* **DIRECTIONS**
According to the Munitions List amendment, which Category XI item is the equipment controlled in CCL ECCN 5A001.b.1 excluded from, as identified by the paragraph number in the note's heading?

* **EXERCISE PASSAGE**
══════════════════════════════

List of Subjects in Part 121
Accordingly, for the reasons set forth above, Title 22, Chapter I, Subchapter M, part 121 is proposed to be amended as follows:
PART 121—THE UNITED STATES MUNITIONS LIST
1. The authority citation for part 121 continues to read as follows:
2. Section 121.1 is amended by revising U.S. Munitions List Category XI to read as follows:
Category XI—Military Electronics
(a) Electronic equipment not included in Category XII of the U.S. Munitions list, as follows:
(1) Underwater hardware, equipment, or systems, as follows:
(i) Active or passive acoustic array sensing systems or equipment that survey or detect, and track, localize (i.e., determine range and bearing), classify, or identify surface vessels, submarines, other undersea vehicles, torpedoes, or mines having any of the following:
(A) Multi-aspect capability;
(B) Operating frequency less than 20 kHz;
(C) Bandwidth greater than 10 kHz; or
(D) Capable of real-time processing;
(ii) Underwater single acoustic sensor system that distinguishes tonals and locates the origin of the sound;
(iii) Non-acoustic systems that survey or detect, and track, localize, classify, or identify surface vessels, submarines, other undersea vehicles, torpedoes, or mines;
Note to paragraph (a)(1)(iii):
Equipment controlled in CCL ECCN 5A001.b.1 is not included.
(iv) Acoustic modems, networks, and communications equipment with adaptive compensation or employing Low Probability of Intercept (LPI);
Note 1 to paragraph (a)(1)(iv):
Adaptive compensation is the capability of an underwater modem to assess the water conditions to select the best algorithm to receive and transmit data.
Note 2 to paragraph (a)(1)(iv):
The term “Low Probability of Intercept” used in this paragraph and elsewhere in this category is defined as a class of measures that disguise, delay, or prevent the interception of acoustic or electromagnetic signals. LPI techniques can involve permutations of power management, energy management, frequency variability, out-of-receiver-frequency band, low-side lobe antenna, complex waveforms, and complex scanning. LPI is also referred to as Low Probability of Intercept, Low Probability of Detection, and Low Probability of Identification.

══════════════════════════════

* **SOURCE MATERIAL**
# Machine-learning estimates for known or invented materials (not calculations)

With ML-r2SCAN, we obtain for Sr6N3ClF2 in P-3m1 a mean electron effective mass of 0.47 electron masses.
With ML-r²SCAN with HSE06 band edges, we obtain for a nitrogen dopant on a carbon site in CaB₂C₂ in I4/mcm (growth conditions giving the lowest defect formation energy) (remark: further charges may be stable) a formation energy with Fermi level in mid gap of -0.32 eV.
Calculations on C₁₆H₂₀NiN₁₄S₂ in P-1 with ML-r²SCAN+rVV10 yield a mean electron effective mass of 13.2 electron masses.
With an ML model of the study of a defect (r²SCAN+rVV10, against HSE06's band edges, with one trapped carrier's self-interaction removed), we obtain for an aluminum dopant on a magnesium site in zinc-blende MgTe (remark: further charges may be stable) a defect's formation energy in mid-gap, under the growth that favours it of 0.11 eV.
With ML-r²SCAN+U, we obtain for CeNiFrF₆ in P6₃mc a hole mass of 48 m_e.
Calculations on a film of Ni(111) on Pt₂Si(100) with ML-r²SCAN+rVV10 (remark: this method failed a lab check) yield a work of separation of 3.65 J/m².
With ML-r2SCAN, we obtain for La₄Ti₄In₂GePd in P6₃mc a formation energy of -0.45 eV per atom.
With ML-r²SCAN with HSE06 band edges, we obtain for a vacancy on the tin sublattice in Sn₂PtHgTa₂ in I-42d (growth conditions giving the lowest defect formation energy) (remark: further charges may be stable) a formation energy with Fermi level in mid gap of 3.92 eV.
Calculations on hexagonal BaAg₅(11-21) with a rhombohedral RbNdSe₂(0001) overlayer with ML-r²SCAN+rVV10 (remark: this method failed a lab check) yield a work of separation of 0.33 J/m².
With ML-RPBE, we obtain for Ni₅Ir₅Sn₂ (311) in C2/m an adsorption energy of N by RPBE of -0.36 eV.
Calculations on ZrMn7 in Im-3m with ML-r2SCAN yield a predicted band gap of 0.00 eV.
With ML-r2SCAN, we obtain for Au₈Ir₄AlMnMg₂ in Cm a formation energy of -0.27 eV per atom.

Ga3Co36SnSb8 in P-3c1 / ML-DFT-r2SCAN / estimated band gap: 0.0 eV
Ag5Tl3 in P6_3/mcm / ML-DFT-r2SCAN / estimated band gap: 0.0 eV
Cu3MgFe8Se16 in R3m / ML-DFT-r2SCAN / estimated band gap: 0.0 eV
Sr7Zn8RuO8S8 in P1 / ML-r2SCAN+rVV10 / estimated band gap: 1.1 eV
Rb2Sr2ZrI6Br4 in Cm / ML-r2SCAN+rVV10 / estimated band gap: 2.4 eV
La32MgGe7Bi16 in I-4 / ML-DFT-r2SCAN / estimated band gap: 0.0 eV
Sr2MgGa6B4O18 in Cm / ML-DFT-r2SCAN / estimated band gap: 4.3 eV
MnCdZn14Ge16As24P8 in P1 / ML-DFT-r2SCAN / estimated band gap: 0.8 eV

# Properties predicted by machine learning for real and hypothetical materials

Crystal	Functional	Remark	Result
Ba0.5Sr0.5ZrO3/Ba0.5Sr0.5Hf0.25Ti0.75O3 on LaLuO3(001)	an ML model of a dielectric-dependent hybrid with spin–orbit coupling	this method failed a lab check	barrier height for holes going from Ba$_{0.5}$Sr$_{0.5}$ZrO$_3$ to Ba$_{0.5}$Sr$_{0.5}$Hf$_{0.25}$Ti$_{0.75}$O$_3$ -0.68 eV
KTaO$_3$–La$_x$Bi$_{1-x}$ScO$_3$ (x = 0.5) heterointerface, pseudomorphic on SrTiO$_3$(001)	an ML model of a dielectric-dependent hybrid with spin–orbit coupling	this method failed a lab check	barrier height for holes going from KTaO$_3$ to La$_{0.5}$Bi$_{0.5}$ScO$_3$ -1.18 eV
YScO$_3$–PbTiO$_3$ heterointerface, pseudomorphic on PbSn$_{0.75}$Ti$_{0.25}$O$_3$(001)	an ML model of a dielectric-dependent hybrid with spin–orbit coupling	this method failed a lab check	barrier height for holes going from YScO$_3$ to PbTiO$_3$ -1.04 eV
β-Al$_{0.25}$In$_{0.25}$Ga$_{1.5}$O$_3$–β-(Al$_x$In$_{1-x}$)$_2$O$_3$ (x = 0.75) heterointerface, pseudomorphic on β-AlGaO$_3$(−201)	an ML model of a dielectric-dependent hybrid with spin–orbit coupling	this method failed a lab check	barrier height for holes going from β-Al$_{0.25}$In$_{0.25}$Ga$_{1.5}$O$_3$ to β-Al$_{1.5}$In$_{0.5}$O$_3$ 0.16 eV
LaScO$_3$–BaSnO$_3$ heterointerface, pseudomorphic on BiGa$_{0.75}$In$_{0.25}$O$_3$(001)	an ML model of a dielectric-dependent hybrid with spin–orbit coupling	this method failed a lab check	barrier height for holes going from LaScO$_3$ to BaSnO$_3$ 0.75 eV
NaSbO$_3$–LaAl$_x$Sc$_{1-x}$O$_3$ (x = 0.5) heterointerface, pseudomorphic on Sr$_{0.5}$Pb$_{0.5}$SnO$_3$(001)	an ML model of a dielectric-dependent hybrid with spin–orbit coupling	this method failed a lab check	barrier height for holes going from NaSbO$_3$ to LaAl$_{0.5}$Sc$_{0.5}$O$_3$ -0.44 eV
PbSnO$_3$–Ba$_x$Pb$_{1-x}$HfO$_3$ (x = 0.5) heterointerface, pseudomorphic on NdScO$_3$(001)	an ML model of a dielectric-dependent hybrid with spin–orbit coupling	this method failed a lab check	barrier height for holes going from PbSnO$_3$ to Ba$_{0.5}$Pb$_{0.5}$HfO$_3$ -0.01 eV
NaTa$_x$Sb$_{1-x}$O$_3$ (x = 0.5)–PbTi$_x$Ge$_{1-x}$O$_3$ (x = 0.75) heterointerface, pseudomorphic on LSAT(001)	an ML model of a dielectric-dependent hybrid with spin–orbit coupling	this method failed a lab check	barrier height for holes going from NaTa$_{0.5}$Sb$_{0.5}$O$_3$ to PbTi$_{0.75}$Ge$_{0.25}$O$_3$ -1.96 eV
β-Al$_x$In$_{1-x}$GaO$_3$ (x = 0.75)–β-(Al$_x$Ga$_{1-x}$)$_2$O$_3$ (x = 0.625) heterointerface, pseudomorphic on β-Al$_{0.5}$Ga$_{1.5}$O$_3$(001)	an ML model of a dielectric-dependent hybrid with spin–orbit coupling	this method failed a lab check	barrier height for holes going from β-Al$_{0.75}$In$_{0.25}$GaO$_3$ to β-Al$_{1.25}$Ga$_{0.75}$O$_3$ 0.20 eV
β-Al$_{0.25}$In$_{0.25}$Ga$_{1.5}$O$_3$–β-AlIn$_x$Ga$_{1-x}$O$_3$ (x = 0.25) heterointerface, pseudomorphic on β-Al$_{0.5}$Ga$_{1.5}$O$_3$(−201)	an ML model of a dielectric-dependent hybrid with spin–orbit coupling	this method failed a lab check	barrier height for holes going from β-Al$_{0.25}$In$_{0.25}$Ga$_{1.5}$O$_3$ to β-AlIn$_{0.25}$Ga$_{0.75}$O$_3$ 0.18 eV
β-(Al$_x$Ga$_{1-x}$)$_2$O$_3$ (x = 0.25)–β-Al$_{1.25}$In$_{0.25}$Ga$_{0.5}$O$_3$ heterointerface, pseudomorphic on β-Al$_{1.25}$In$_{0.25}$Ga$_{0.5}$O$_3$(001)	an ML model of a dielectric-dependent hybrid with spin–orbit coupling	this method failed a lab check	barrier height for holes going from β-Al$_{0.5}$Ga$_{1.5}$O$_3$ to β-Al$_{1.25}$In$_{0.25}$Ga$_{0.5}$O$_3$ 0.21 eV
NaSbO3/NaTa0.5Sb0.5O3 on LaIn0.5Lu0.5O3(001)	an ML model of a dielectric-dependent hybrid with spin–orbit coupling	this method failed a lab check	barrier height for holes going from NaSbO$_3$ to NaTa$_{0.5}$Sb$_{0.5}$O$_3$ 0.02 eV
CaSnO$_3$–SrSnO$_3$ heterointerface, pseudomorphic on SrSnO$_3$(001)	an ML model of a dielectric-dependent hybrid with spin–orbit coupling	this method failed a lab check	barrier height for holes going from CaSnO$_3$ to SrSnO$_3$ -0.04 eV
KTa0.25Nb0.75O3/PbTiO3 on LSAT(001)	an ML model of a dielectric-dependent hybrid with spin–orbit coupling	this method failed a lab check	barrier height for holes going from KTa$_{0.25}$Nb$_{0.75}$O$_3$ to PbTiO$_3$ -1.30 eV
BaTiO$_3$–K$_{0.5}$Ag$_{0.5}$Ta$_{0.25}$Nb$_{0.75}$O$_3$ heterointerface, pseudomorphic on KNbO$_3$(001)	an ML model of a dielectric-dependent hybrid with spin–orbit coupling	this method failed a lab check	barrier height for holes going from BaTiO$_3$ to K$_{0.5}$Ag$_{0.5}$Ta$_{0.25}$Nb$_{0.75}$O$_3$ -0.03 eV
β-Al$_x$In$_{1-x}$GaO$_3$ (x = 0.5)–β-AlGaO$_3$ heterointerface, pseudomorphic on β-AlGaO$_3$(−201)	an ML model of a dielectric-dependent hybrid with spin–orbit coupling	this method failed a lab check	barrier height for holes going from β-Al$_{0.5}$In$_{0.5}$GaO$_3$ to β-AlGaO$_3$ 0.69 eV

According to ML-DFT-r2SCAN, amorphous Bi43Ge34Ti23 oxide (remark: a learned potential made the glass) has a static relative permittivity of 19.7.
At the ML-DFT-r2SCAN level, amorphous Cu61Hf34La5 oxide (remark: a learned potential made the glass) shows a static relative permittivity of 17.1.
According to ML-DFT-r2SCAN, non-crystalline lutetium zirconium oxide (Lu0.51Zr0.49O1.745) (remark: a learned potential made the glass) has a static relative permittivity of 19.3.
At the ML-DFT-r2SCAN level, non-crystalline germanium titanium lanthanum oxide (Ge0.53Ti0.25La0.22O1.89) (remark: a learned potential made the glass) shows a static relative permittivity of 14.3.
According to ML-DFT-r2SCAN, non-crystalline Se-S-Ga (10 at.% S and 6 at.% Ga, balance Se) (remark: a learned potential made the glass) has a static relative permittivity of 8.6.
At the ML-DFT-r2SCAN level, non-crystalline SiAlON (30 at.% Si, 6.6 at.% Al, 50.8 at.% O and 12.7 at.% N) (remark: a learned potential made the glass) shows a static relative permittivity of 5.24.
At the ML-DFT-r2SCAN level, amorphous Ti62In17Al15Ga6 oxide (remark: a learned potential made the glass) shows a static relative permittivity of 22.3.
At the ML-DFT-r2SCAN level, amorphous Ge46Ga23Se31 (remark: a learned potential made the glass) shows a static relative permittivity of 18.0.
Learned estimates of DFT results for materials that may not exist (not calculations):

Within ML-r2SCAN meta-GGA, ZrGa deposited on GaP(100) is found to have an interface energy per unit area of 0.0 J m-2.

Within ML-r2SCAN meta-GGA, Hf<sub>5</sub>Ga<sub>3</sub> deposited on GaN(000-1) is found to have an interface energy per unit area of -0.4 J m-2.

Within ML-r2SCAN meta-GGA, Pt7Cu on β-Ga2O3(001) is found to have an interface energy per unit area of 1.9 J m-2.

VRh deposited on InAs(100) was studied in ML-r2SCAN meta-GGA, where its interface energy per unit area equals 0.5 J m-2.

══════════════════════════════

* **EXERCISE ANSWER**
Paragraph (a)(1)(iii)